### Work to complete
When the line with "Cu2ZnI4 (I-42m), relaxed in r2SCAN (our" is reached, include it and stop; before that, copy each line of the listing exactly from the first.

──────── Material supplied ────────

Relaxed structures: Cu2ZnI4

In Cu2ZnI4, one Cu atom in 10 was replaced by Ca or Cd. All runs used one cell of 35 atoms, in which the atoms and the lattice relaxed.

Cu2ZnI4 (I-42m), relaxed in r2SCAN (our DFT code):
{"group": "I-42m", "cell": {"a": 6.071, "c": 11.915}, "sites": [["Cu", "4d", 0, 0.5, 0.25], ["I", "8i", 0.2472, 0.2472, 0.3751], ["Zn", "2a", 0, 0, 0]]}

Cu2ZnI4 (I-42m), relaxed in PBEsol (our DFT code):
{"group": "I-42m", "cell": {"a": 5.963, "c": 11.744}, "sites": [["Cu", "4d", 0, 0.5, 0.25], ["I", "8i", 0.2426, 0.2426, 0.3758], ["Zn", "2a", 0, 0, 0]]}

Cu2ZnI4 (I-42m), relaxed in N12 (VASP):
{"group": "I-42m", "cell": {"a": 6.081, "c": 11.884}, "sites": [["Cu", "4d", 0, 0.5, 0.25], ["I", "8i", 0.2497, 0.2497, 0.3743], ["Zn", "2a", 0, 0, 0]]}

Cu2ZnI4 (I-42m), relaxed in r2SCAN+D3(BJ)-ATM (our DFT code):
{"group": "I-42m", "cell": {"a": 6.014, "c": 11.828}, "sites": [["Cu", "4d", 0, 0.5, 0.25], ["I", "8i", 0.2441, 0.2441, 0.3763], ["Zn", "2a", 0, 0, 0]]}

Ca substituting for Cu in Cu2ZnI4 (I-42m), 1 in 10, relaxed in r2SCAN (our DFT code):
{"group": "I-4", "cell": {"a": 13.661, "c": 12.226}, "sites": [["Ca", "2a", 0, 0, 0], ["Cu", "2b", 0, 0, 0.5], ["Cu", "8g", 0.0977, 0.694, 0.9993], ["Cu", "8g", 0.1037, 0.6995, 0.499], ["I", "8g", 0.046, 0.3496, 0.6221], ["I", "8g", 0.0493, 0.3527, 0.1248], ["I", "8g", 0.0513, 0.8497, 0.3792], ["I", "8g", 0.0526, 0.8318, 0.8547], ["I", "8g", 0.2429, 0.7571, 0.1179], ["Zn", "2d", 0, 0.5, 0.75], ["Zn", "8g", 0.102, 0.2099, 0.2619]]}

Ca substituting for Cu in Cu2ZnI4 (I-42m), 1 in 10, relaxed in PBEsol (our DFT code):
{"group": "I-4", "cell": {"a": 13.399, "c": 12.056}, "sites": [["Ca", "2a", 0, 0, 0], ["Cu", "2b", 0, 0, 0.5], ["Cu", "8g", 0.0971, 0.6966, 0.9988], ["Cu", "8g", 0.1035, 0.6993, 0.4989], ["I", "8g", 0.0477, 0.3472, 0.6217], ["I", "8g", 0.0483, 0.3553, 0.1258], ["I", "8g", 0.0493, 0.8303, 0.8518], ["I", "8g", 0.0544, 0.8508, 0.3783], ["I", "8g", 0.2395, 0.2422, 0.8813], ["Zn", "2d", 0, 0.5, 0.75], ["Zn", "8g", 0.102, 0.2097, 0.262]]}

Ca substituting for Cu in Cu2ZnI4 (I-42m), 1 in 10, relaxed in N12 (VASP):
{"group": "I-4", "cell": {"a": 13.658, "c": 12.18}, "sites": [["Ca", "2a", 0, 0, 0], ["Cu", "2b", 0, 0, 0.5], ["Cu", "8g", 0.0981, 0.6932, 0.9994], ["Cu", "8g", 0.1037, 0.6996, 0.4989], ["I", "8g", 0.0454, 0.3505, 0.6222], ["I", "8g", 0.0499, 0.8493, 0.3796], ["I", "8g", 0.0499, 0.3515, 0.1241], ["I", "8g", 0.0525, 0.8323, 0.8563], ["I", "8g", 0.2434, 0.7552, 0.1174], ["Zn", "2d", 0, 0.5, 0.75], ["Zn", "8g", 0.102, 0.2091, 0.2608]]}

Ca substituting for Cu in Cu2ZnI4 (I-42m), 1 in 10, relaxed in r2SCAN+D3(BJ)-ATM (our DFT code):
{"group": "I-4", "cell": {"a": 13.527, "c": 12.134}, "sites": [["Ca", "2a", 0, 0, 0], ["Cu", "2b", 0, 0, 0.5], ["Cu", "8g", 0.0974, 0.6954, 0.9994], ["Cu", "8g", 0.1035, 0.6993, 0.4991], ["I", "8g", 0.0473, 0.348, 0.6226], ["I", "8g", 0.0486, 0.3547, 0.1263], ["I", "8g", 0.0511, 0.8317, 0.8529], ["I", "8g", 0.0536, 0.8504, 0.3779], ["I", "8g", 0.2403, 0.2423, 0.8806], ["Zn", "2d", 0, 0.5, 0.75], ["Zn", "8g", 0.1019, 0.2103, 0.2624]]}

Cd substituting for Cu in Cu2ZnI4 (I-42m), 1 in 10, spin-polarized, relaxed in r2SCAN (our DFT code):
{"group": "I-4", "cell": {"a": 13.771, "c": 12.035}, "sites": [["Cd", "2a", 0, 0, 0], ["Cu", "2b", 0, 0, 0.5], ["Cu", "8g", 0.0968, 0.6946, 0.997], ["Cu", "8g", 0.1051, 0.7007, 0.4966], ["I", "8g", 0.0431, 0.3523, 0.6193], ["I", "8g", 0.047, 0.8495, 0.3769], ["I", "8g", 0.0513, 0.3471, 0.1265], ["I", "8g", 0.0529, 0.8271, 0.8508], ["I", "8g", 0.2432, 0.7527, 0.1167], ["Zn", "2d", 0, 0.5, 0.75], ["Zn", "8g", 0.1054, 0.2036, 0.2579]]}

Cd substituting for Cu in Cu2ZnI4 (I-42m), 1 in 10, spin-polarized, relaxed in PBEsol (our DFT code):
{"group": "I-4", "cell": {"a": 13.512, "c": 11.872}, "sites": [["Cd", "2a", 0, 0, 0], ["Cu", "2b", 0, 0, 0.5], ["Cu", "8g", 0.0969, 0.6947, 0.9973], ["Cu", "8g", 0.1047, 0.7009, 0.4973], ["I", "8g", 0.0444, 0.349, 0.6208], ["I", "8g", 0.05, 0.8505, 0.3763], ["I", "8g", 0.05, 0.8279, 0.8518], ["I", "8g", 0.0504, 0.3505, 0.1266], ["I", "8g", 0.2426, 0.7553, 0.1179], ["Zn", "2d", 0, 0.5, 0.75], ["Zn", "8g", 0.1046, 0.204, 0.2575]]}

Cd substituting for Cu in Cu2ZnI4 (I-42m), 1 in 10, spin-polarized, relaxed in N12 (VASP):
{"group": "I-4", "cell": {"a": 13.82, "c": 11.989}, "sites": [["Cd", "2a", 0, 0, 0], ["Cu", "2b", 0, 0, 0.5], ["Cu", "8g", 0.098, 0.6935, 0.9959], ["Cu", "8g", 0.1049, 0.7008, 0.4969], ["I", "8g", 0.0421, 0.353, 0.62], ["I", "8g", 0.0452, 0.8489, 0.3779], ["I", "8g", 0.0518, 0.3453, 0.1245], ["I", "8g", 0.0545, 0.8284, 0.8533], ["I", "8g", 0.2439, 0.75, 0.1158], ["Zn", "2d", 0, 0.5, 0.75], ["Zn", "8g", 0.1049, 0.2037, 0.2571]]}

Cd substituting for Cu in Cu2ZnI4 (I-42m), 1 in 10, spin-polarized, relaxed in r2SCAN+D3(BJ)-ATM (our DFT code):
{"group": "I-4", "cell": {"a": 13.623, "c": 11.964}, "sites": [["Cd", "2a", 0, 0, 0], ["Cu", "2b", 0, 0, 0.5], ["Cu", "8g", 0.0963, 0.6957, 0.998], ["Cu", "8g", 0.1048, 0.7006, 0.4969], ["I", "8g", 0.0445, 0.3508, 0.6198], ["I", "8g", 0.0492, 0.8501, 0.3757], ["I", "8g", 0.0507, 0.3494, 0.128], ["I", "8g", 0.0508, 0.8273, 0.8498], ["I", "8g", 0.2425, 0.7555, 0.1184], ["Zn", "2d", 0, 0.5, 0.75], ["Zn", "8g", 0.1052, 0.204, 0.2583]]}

────────

### Reply to the task
Relaxed structures: Cu2ZnI4

In Cu2ZnI4, one Cu atom in 10 was replaced by Ca or Cd. All runs used one cell of 35 atoms, in which the atoms and the lattice relaxed.

Cu2ZnI4 (I-42m), relaxed in r2SCAN (our DFT code):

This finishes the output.